It's the low season, and most places are shuttered with blue tarp and palm leaves. I found a place on a cliff overlooking the Arabian Sea for 6 dollars a day, and am renting a scooter for about 2 dollars a day. Goa is the first resort place I've been to in my life where I felt I could really stay for a while. I'm not the only one. You see Western hippies with big white beards and white Jerry Garcia hair walking lazily down the lanes of the small towns here.

Speeding down the roads on my scooter, I've blown through rice patties, past soccer fields, and through dusty little hamlets, half closed. On one side is hilly forest insulating the inland from the coast, and on the other are rolling green mountains accented with red rocks jutting out like wounds in the smooth landscape. It's been relatively cool, humid and cloudy since I got here. It's the monsoon, which, barring freakish occurences, means that it's cloudy and rains for about an hour each day. All this makes for a relaxed, uncrowded, and cheap getaway.

I met a French couple and have been having dinner with them. The guy has lived in Shanghai for the past 8 years, and is in India to make business contacts to work between the two places. In the old debate over who will take over the world (India or China), he thinks that China will be the winner. This is the first time I've heard that here, which is sensible enough given where I am. About the Indians, he says, "They are lay-zee. You go to a rest-au-rant here and it takes an houaire for service. Thees would nehver happen in China." He does concede that Indians seem to have a spiritual sense, whereas the Chinese seem to have supplanted that with a work ethic. I've never heard anyone since the English call Indians lay-zee. My impression has been that Indians are very hard workers. among the business-types here, all they do is "talk shop", conversation about which degree they'll seek next, which company they want to join.

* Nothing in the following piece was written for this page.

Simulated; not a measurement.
{"material": "P6₃/mmc Ru(0001) on R-3m MgAl₂Se₄(0001)", "family": "metals on semiconductors and insulators", "design": {"substrate": "MgAl2Se4", "film": "Ru", "fit": 1}, "method": "One abrupt interface between two stoichiometric slabs in vacuum, at 0 K, with the film strained to the substrate. Indices are on the axes of each space group's standard setting. Each crystal was relaxed beforehand in r²SCAN+rVV10 in VASP. The learned potential PET-MAD ranked its faces and endings, and with D3 chose the arrangement, and but for magnetic metals and some other magnets set the film's thinning and inner displacements and each slab's far face, which DFT holds as they are. r²SCAN+rVV10 in our DFT code (PAW, 480 eV, dipole correction) relaxed up to 6 Å on each side of the interface, and the same atoms of each slab alone, for up to three pairs of endings. The values are those of the pair with the highest work of separation less the cost of its two cuts, which is the potential's less what the bare slabs gain in DFT. Band edges are those of the unstrained bulk crystals in HSE06, plus any spin–orbit shift from r²SCAN in VASP, lined up by the atoms' potentials in each slab's middle, and followed to the interface along any field there.", "check_against_measurements": {"summary": "The barriers were compared with published measurements on 249 pairs, whatever face was measured and with a pair's two barriers related by its measured gap, and were 0.45 eV off for electrons and 0.53 for holes (root mean square), with the largest misses on wide gaps. Their differences between two substrates under one metal beat predicting none, though for electrons only narrowly without the gaps of over 5 eV, but those between two metals on one substrate didn't: they were 0.44 eV off against 0.38, though 70% of those measured at 0.2 eV or more had the right sign. The works were compared with those of 62 pairs, mostly from liquid drops on ceramics or glass and then raised by 28% (the median by which the solid metals' calculated surface energies exceed their liquids' measured surface tensions), and were 0.76 J/m² too high on average, most of all on nitrides, SiC and diamond, and their differences were worse than predicting none (1.04 against 0.54 J/m²). The dipole is unchecked. Where two metals' barriers were calculated to differ by 0.65 eV or more, the measured difference was typically a third of that, so a ranking of metals is the calculation's, and may not hold in real contacts. The 25 electron barriers that were calculated at 0.6 eV or less, with 1.5 eV or more for holes, were 0.5 eV too low on average. About a fifth of the library was added after this comparison: most of its magnets, ordered alloys and semimetals, every crystal of over 24 atoms, and those with Pr, Nd or a noble gas. Eleven electron barriers with those metals, seven of them Cr's, were then 0.77 eV off, or 0.43 without Cr on BN, which was 2.2 eV too low. Three more were stopped unfinished.", "properties": {"electron barrier": {"bar": "missed, with an error in a change of substrate of 0.63 eV, against a bar of 0.40 and 1.31 for predicting no change", "least_change_taken_as_resolved": "0.65 eV"}, "hole barrier": {"bar": "missed, with an error in a change of substrate of 0.80 eV, against a bar of 0.40 and 1.71 for predicting no change", "least_change_taken_as_resolved": "0.8 eV"}}, "failed": {"a barrier's change between two metals on one substrate": "an error of 0.44 eV, against a bar of 0.40 and 0.38 for predicting no change", "work of separation": "an error in a change of 1.04 J/m², against a bar of 0.45 and 0.54 for predicting no change"}}, "known_limit": "Against measurements of liquid metals on crystals with a gap, this method's works of separation did worse than predicting no change. They are those of ideal, clean faces, and can be many times the measured ones, above all on diamond, SiC and nitrides. Our DFT code often warns that a k-mesh, which is shifted off Γ, lacks the crystal's symmetry. For 107 bulk crystals with that warning, the HSE06 gaps were within 0.1 eV of VASP's. Its effect on the slabs is untested.", "warnings": ["Nothing tests how far the two crystals would react in time, or whether this interface could be grown. Other faces, endings or oxygen contents can give very different values."], "substrate": {"formula": "MgAl2Se4", "space_group": "R-3m", "lattice_lengths_A": [3.874, 3.874, 38.571], "face": "(0001)", "cells_in_the_ending": 1, "outer_planes_before_relaxing": "Se, Al at 1.1 Å", "on_the_relaxed_bare_face": "each element's outermost atom lies at a depth of 0.0 Å for Se, 1.1 Å for Al and 4.8 Å for Mg", "hse06_gap_eV": 1.96, "r2scan_rvv10_gap_without_spin_orbit_coupling_eV": 1.75, "spin_orbit_coupling_included": true, "bare_ionisation_energy_eV": 5.38, "bare_electron_affinity_eV": 3.42}, "film": {"formula": "Ru", "space_group": "P6_3/mmc", "lattice_lengths_A": [2.699, 2.699, 4.267], "face": "(0001)", "cells_in_the_ending": 1, "outer_planes_before_relaxing": "Ru, Ru at 2.1 Å", "note": "The lattice lengths are the unstrained crystal's, and the bare levels the strained film's.", "bare_work_function_eV": 5.27}, "fit": "9 cells of Ru(0001) on 4 of MgAl₂Se₄(0001), with [1-210] along [1-210], in 52.0 Å² and 110 atoms; the film is strained by −4.3% and −4.3% in the plane and +2.1% along its normal", "values": {"electron_barrier_eV": 0.26, "hole_barrier_eV": 1.7, "work_of_separation_J_per_m2": 0.65, "shortest_distance_across_A": 2.57, "interface_dipole_eV": 1.59}, "standard_errors": {}, "definitions": {"electron_barrier_eV": "The substrate's conduction edge less the Fermi level.", "hole_barrier_eV": "The Fermi level less the substrate's valence edge.", "work_of_separation_J_per_m2": "The energy to part the interface into two relaxed slabs, with the film still strained.", "shortest_distance_across_A": "The shortest distance between an atom of the substrate and one of the film.", "interface_dipole_eV": "How far joining raises the film's levels against the substrate's, from where a common vacuum level puts them."}, "search": ["the learned potential PET-MAD, with D3's dispersion, relaxed 32 placings, and has a work of separation of 0.70 J/m² for this one", "MgAl₂Se₄ ends, before relaxing and in one cell of its face, in Se, Al at 1.1 Å", "Ru ends, before relaxing and in one cell of its face, in Ru, Ru at 2.1 Å"], "other_endings": [], "bonding": "shortest distance across 2.57 Å (Ru–Se, the film's atom first); contacts within 1.17 times their covalent radii and 0.7 Å of both atoms' shortest: Ru–Se 11.5 per nm² at 2.57–3.07 Å", "structure": {"cell_A": [[7.748, 0.0, 0.0], [-3.874, 6.71, 0.0], [0.0, 0.0, 50.4]], "symbols": "Se Al Se Mg Se Al Se Se Al Se Mg Se Al Se Se Al Se Mg Se Al Se Se Al Se Mg Se Al Se Se Al Se Mg Se Al Se Se Al Se Mg Se Al Se Se Al Se Mg Se Al Se Se Al Se Mg Se Al Se Ru Ru Ru Ru Ru Ru Ru Ru Ru Ru Ru Ru Ru Ru Ru Ru Ru Ru Ru Ru Ru Ru Ru Ru Ru Ru Ru Ru Ru Ru Ru Ru Ru Ru Ru Ru Ru Ru Ru Ru Ru Ru Ru Ru Ru Ru Ru Ru Ru Ru Ru Ru Ru Ru", "substrate_atoms": 56, "positions_from_the_learned_potential_A": [[1.94, 1.1, 7.31], [0.0, 2.22, 8.37], [0.0, 2.24, 10.66], [1.94, 1.12, 12.09], [1.94, 3.36, 13.52], [-0.0, 0.0, 15.81], [1.94, 1.12, 16.86], [1.94, 3.36, 20.18], [1.94, 1.12, 21.23], [1.94, 1.12, 23.51], [0.0, 0.0, 24.95], [0.01, 2.24, 26.49], [0.01, 2.24, 28.79], [3.88, 6.64, 29.71], [0.0, 4.46, 7.31], [-1.93, 5.58, 8.37], [-1.94, 5.59, 10.66], [0.0, 4.47, 12.09], [-0.0, 6.71, 13.52], [-1.94, 3.36, 15.81], [0.0, 4.47, 16.86], [-0.0, 6.71, 20.18], [0.0, 4.47, 21.23], [0.0, 4.47, 23.51], [-1.94, 3.36, 24.95], [-1.94, 5.59, 26.33], [-1.96, 5.58, 28.6], [5.76, 3.39, 29.71], [5.81, 1.1, 7.31], [3.88, 2.22, 8.37], [3.88, 2.24, 10.66], [5.81, 1.12, 12.09], [5.81, 3.36, 13.52], [3.87, 0.0, 15.81], [5.81, 1.12, 16.86], [5.81, 3.36, 20.18], [5.81, 1.12, 21.23], [5.81, 1.12, 23.51], [3.87, -0.0, 24.95], [3.88, 2.23, 26.39], [3.86, 2.21, 28.66], [-0.07, 6.67, 29.71], [3.88, 4.46, 7.31], [1.94, 5.58, 8.37], [1.94, 5.59, 10.66], [3.87, 4.47, 12.09], [3.87, 6.71, 13.52], [1.94, 3.36, 15.81], [3.87, 4.47, 16.86], [3.87, 6.71, 20.18], [3.87, 4.47, 21.23], [3.87, 4.47, 23.51], [1.94, 3.36, 24.95], [1.93, 5.6, 26.38], [1.91, 5.59, 28.66], [2.01, 3.4, 29.75], [0.25, 0.89, 43.09], [4.12, 6.11, 40.97], [0.25, 0.89, 38.79], [4.13, 6.1, 36.63], [0.25, 0.88, 34.45], [4.11, 6.13, 32.23], [1.54, 3.13, 43.09], [1.54, 1.64, 40.97], [1.54, 3.13, 38.79], [1.54, 1.63, 36.63], [1.55, 3.13, 34.47], [1.54, 1.64, 32.4], [2.83, 5.37, 43.09], [2.83, 3.87, 40.97], [2.83, 5.36, 38.79], [2.84, 3.88, 36.63], [2.85, 5.36, 34.41], [2.8, 3.86, 32.27], [2.83, 0.89, 43.09], [-1.04, 6.11, 40.97], [2.83, 0.89, 38.79], [-1.05, 6.11, 36.63], [2.83, 0.88, 34.46], [-1.02, 6.12, 32.29], [4.13, 3.13, 43.09], [4.12, 1.64, 40.97], [4.12, 3.13, 38.79], [4.12, 1.64, 36.63], [4.13, 3.14, 34.41], [4.13, 1.63, 32.39], [-2.33, 5.37, 43.09], [5.42, 3.87, 40.97], [-2.33, 5.36, 38.79], [5.41, 3.88, 36.63], [-2.34, 5.36, 34.36], [5.43, 3.85, 32.23], [5.42, 0.89, 43.09], [1.54, 6.11, 40.97], [5.42, 0.89, 38.79], [1.55, 6.1, 36.63], [5.42, 0.89, 34.49], [1.54, 6.12, 32.39], [-1.04, 3.13, 43.09], [6.71, 1.64, 40.97], [-1.04, 3.13, 38.79], [6.71, 1.64, 36.63], [-1.05, 3.14, 34.45], [6.71, 1.64, 32.4], [0.25, 5.37, 43.09], [0.25, 3.87, 40.97], [0.25, 5.36, 38.79], [0.25, 3.87, 36.63], [0.24, 5.37, 34.46], [0.25, 3.87, 32.4]], "relaxed_positions_A": [[1.94, 1.1, 7.31], [0.0, 2.22, 8.37], [0.0, 2.24, 10.66], [1.94, 1.12, 12.09], [1.94, 3.36, 13.52], [0.0, 0.0, 15.81], [1.94, 1.12, 16.86], [1.94, 3.36, 20.18], [1.94, 1.12, 21.23], [1.94, 1.12, 23.51], [0.0, 0.0, 24.95], [0.01, 2.24, 26.48], [0.03, 2.25, 28.79], [3.9, 6.66, 29.72], [0.0, 4.46, 7.31], [-1.93, 5.58, 8.37], [-1.94, 5.59, 10.66], [0.0, 4.47, 12.09], [0.0, 6.71, 13.52], [-1.94, 3.36, 15.81], [0.0, 4.47, 16.86], [0.0, 6.71, 20.18], [0.0, 4.47, 21.23], [0.0, 4.47, 23.51], [-1.94, 3.36, 24.95], [-1.93, 5.59, 26.34], [-1.91, 5.6, 28.62], [5.79, 3.39, 29.72], [5.81, 1.1, 7.31], [3.88, 2.22, 8.37], [3.88, 2.24, 10.66], [5.81, 1.12, 12.09], [5.81, 3.36, 13.52], [3.87, 0.0, 15.81], [5.81, 1.12, 16.86], [5.81, 3.36, 20.18], [5.81, 1.12, 21.23], [5.81, 1.12, 23.51], [3.87, 0.0, 24.95], [3.88, 2.23, 26.37], [3.89, 2.22, 28.66], [-0.0, 6.7, 29.77], [3.88, 4.46, 7.31], [1.94, 5.58, 8.37], [1.94, 5.59, 10.66], [3.87, 4.47, 12.09], [3.87, 6.71, 13.52], [1.94, 3.36, 15.81], [3.87, 4.47, 16.86], [3.87, 6.71, 20.18], [3.87, 4.47, 21.23], [3.87, 4.47, 23.51], [1.94, 3.36, 24.95], [1.93, 5.6, 26.37], [1.94, 5.6, 28.66], [2.01, 3.4, 29.76], [0.24, 0.89, 43.09], [4.11, 6.11, 40.98], [0.24, 0.89, 38.8], [4.11, 6.1, 36.6], [0.24, 0.88, 34.42], [4.1, 6.12, 32.22], [1.53, 3.12, 43.09], [1.53, 1.63, 40.98], [1.53, 3.12, 38.8], [1.53, 1.63, 36.6], [1.53, 3.12, 34.41], [1.52, 1.63, 32.35], [2.82, 5.36, 43.09], [2.82, 3.87, 40.98], [2.82, 5.36, 38.8], [2.82, 3.87, 36.6], [2.82, 5.35, 34.4], [2.79, 3.85, 32.25], [2.82, 0.89, 43.09], [-1.06, 6.11, 40.98], [2.82, 0.89, 38.8], [-1.06, 6.1, 36.61], [2.82, 0.88, 34.45], [-1.04, 6.11, 32.29], [4.11, 3.12, 43.09], [4.11, 1.63, 40.98], [4.11, 3.12, 38.8], [4.11, 1.63, 36.61], [4.11, 3.13, 34.4], [4.11, 1.63, 32.36], [-2.35, 5.36, 43.09], [5.4, 3.87, 40.98], [-2.35, 5.36, 38.8], [5.4, 3.87, 36.6], [-2.35, 5.36, 34.36], [5.42, 3.85, 32.22], [5.4, 0.89, 43.09], [1.53, 6.11, 40.98], [5.4, 0.89, 38.8], [1.53, 6.1, 36.61], [5.4, 0.88, 34.46], [1.53, 6.11, 32.36], [-1.05, 3.12, 43.09], [6.69, 1.63, 40.98], [-1.06, 3.12, 38.8], [6.7, 1.63, 36.61], [-1.06, 3.12, 34.41], [6.7, 1.63, 32.36], [0.24, 5.36, 43.09], [0.23, 3.87, 40.98], [0.24, 5.36, 38.8], [0.24, 3.86, 36.6], [0.23, 5.36, 34.45], [0.23, 3.86, 32.35]], "largest_force_eV_per_A": 0.024}, "run_times": ["structure search with the learned potential PET-MAD and D3 (110 atoms): 184 s on 16 vCPUs (AMD EPYC).", "r²SCAN+rVV10 potentials and edges of a bulk crystal in our DFT code (7 atoms): 10 s on 16 vCPUs (AMD EPYC).", "HSE06 band edges of a bulk crystal in our DFT code (7 atoms): 10 s on 16 vCPUs (AMD EPYC).", "r²SCAN+rVV10 relaxation of a slab in our DFT code, 3 runs (54 to 110 atoms): 229 to 915 s each on 16 vCPUs (Intel Xeon).", "r²SCAN+rVV10 single point of a slab in our DFT code (110 atoms): 279 s on 60 vCPUs (Intel Xeon).", "r²SCAN+rVV10 single point of a slab in our DFT code, 2 runs (54 to 56 atoms): 78 to 129 s each on 16 vCPUs (AMD EPYC, Intel Xeon)."]}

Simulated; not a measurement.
{"property": "XPS core-level shifts at a defect", "host": "bulk hexagonal BN", "formula": "BN", "space_group": "P6_3/mmc", "defect": "O on a site of N next to a vacancy of B", "symbol": "O_N–v_B(-2)", "charge": -2, "series": ["Core-level shifts of O in bulk hexagonal BN", "Core-level shifts of the host's atoms around a guest on a site of N next to a vacancy of B in bulk hexagonal BN"], "method": "Every value is calculated by DFT, and not measured, in the plane-wave PAW program VASP 6.6.1. The cell has 168 sites, on the measured lattice (Wyckoff, Crystal Structures, volume 1, 1963), with one mean-value k-point, a cutoff of 410 eV and the PAW files B_GW, N and O. The start is the lowest state of this charge in an earlier search of many sites, shapes and spins, in r²SCAN and HSE06. Its relaxation is in the meta-GGA r²SCAN, as a closed shell. That state's bonds, charges and core levels are used to choose at most three atoms, within 5.5 Å of the defect. On that structure, r²SCAN, the screened hybrid HSE06 and the GGA PBEsol give each one's binding energy as the difference of two total energies (ΔSCF), without and with a whole core hole. Its electron leaves the cell, the valence electrons relax, and the atoms and the other core electrons are held. The hole has no spin, and there is no spin–orbit coupling. Such an energy holds a constant of the PAW file, so only its shift is given, from a reference in the same supercell. Our own code aligns each cell with the perfect one by its far atoms' core levels, and takes out the potential of a charged defect's images, as Kumagai and Oba's point charges (Phys. Rev. B 89, 195205) in the crystal's calculated static permittivity. Bader charges are from critic2. The warm-ups start from neutral atoms' density, which in a charged cell draws a harmless warning from VASP's mixer (BRMIX).", "definitions": "A positive shift is to a higher binding energy. It's that between two peaks of one sample, with one Fermi level, in the limit of few defects. A defect that moves the Fermi level also moves all the peaks together, which isn't counted. A charged defect's own potential is counted, with no screening by free carriers or by a nearby defect of the other sign. The initial-state part is from the Kohn–Sham core level in the ground state, and the screening part is the rest, which is negative where the electrons screen the hole better than at the reference. The final state is the one that an SCF with a closed shell reached, and there are no satellites, widths or intensities. Few atoms lie beside a dilute defect, so a shift doesn't show that its peak could be seen. A small v is a vacancy.", "lab_check": "This method missed its lab check, whose mark was a mean miss of 25%. On 36 shifts of a host's atom with one or two known bonds changed, r²SCAN's mean miss was 0.63 eV, or 56% of the measured shifts' mean size (59% in HSE06 and 52% in PBEsol). Of the 34 that were measured at 0.3 eV or more, it gave 33 the right sign and 1 almost no shift, but it gave the smaller shift of Si–H in silicon the wrong sign. All are lines of O, C, Si, Ge or As, so no metal's line was checked, and none was measured at a lone defect in a bulk crystal. They are of the same bond at a surface, at an interface or in a film, where its strain, screening and charge differ. Our shift was too large in 13 of the 14 where our defect was charged (mostly O–H), and too small in 15 of the 22 where it was neutral. On 6 shifts between two forms of a guest, mostly in heavily doped or implanted samples, r²SCAN's mean miss was 2.55 eV (89%), with every sign right. Most of that miss is from two shifts in SiO₂ between forms of opposite charge, which it made about 2.5 times too large.", "known_error": "In our tests in r²SCAN, a cell about twice as large moved 35 shifts at 16 charged defects by a mean 0.02 eV (1.5% of their mean size) and at most 0.08, and 12 shifts at 6 neutral ones by a mean 0.04 eV (6%) and at most 0.15, at a deep defect in silicon. A cutoff of 600 eV with harder PAW files for the light elements moved 20 shifts by a mean 0.01 eV (0.7%). Like atoms' core levels in the perfect cells differ by up to 0.04 eV, and mostly by under 0.01, so a shift of under 0.1 eV means little. Searching 61 defects again, with three times the random moves, found a lower state at 7 of their 183 stable charges (4%).", "notes": ["In our test on one pair of gas molecules, the frozen core of this PAW file for B made the B 1s shift 7% larger than all-electron ΔSCF's in PySCF."], "lines": [{"line": "O 1s", "atom": "O1", "which": "the defect's own O", "neighbours_in_r²SCAN": "2 B at 1.37 Å", "Bader_charge_in_r²SCAN_e": -1.59, "against": "the line of O_N(+1) in the same crystal", "shift_eV": {"r²SCAN": -5.4, "HSE06": -5.49, "PBEsol": -5.29}, "agreement_between_methods": "The three methods agree on the sign. They span 0.20 eV, or 4% of their mean size.", "parts_in_r²SCAN_eV": {"initial_state": -5.6, "screening": 0.2}, "alignment_and_images_included_in_r²SCAN_eV": -2.1, "reference_sites_in_r²SCAN": [{"neighbours": "3 B at 1.49 Å", "Bader_charge_e": -1.62}]}, {"line": "B 1s", "atom": "B3", "which": "the B whose bonds the defect changes most, or one of several such, which is on or near a site of its own, 1.4 Å from the nearest part of the defect", "neighbours_in_r²SCAN": "1 O at 1.37 Å and 2 N at 1.45 Å", "Bader_charge_in_r²SCAN_e": 2.27, "against": "the line of B in the perfect crystal", "shift_eV": {"r²SCAN": -0.58, "HSE06": -0.58, "PBEsol": -0.62}, "agreement_between_methods": "The three methods agree on the sign. They span 0.04 eV, or 7% of their mean size.", "parts_in_r²SCAN_eV": {"initial_state": -0.76, "screening": 0.18}, "alignment_and_images_included_in_r²SCAN_eV": -1.38, "reference_sites_in_r²SCAN": [{"neighbours": "3 N at 1.45 Å", "Bader_charge_e": 2.22}]}, {"line": "N 1s", "atom": "N4", "which": "of the N at and around the defect, the one with the largest initial-state shift, which is on or near a site of its own, 1.8 Å from the nearest part of the defect", "neighbours_in_r²SCAN": "3 B at 1.43 to 1.65 Å", "Bader_charge_in_r²SCAN_e": -2.18, "against": "the line of N in the perfect crystal", "shift_eV": {"r²SCAN": -3.14, "HSE06": -3.16, "PBEsol": -3.02}, "agreement_between_methods": "The three methods agree on the sign. They span 0.14 eV, or 5% of their mean size.", "parts_in_r²SCAN_eV": {"initial_state": -2.98, "screening": -0.16}, "alignment_and_images_included_in_r²SCAN_eV": -1.38, "reference_sites_in_r²SCAN": [{"neighbours": "3 B at 1.45 Å", "Bader_charge_e": -2.22}]}], "structure_in_r²SCAN": {"shape": "One O lies on a 3-fold site of N, with 2 B at 1.37 Å. A 3-fold site of B is empty, 1.56 Å from the O. Of the host's other atoms, these have drawn together: N–B from 3.33 to 1.65 Å and B–N from 3.33 to 1.65 Å.", "largest_force_eV_per_Å": 0.03, "triplet_above_the_closed_shell_at_this_structure_and_k_point_eV": 3.97, "nearest_and_most_shifted_atoms": {"columns": "atom, x, y and z (Å from the defect's middle), Bader charge (e), and initial-state shift (eV; B 1s, N 1s and O 1s) from its own site in the perfect crystal, or for one of the defect's own atoms from its reference", "rows": ["O1 -0.677 -0.387 0.008 -1.59 -5.60", "B2 -1.823 0.366 0.077 +2.27 -0.76", "B3 -0.599 -1.755 -0.083 +2.27 -0.76", "N4 2.091 -0.408 -0.861 -2.18 -2.98", "N5 0.689 2.025 0.851 -2.18 -2.95", "N6 -3.095 -0.338 0.013 -2.23 -1.17", "N7 -1.843 -2.506 -0.037 -2.23 -1.17", "N8 0.671 -2.453 -0.179 -2.21 -1.30", "N9 -1.793 1.816 0.168 -2.21 -1.28", "B10 3.159 0.361 -0.284 +2.22 -1.47", "B11 1.959 -1.739 -0.354 +2.22 -1.44", "B12 1.888 2.565 0.269 +2.22 -1.45", "B13 -0.531 2.576 0.345 +2.22 -1.41", "B14 -3.093 -1.783 -0.014 +2.21 -1.07", "N15 3.130 1.813 -0.009 -2.21 -1.53", "B16 1.942 -0.330 -2.501 +2.24 -1.47", "N17 0.686 0.367 2.931 -2.20 -2.11", "N18 0.667 0.402 -2.949 -2.20 -2.11", "N19 1.932 -1.796 -3.015 -2.20 -1.98", "N20 3.203 0.404 -3.016 -2.20 -1.98", "N21 1.957 2.562 3.003 -2.20 -1.96", "N22 -0.587 2.561 3.011 -2.20 -1.99"]}, "references": {"O_N(+1)": "One O lies on a 3-fold site of N, with 3 B at 1.49 Å."}, "primitive_cell_Å": ["2.5040 0.0000 0.0000", "-1.2520 2.1685 0.0000", "0.0000 0.0000 6.6610"], "supercell_matrix": [[-2, 3, -1], [-2, 3, 1], [5, 3, -1]], "nearest_image_Å": 12.8}, "run_times": ["r²SCAN relaxation in VASP, with core levels and a triplet's single point, 2 runs (167 to 168 atoms): 354 to 372 s each on 16 vCPUs (AMD EPYC).", "r²SCAN relaxation of the perfect cell in VASP, with core levels (168 atoms): 107 s on 16 vCPUs (AMD EPYC).", "r²SCAN single point in VASP, and its Bader charges in critic2, 3 runs (167 to 168 atoms): 130 to 213 s each on 16 vCPUs (AMD EPYC).", "r²SCAN single points without a core hole and with each, in VASP, from a semilocal warm-up, 4 runs (167 to 168 atoms): 296 to 631 s each on 16 vCPUs (AMD EPYC, Intel Xeon).", "r²SCAN single point without a core hole, in VASP, from a semilocal warm-up (168 atoms): 107 s on 16 vCPUs (AMD EPYC).", "HSE06 single point without a core hole, in VASP, from a semilocal warm-up, 3 runs (167 to 168 atoms): 467 to 569 s each on 16 vCPUs (AMD EPYC, Intel Xeon).", "HSE06 single point with a core hole, in VASP, from a semilocal warm-up, 6 runs (167 to 168 atoms): 344 to 746 s each on 16 vCPUs (AMD EPYC, Intel Xeon).", "PBEsol single points without a core hole and with each, in VASP, from a semilocal warm-up, 4 runs (167 to 168 atoms): 116 to 177 s each on 16 vCPUs (AMD EPYC).", "PBEsol single point without a core hole, in VASP, from a semilocal warm-up (168 atoms): 57 s on 16 vCPUs (AMD EPYC)."]}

If the Chinese are really better workers, and that is the sole qualifier for "who will win", then this seems like a race to the bottom. I don't want a future where we all have to work 7 days a week to compete with one another, or just to get by. That seems like the peasant life that our modern societies have struggled to shirk off for the past 400-odd years. While a leisure society, complete with housecleaning, and tax-assessing robots seems out of the question, so does a future of endless work, endless struggle for small scraps of arbitrage opportunities. What is the mechanism for mitigating that future? Maybe it's the places like Goa. Places where people really seem to live a good life.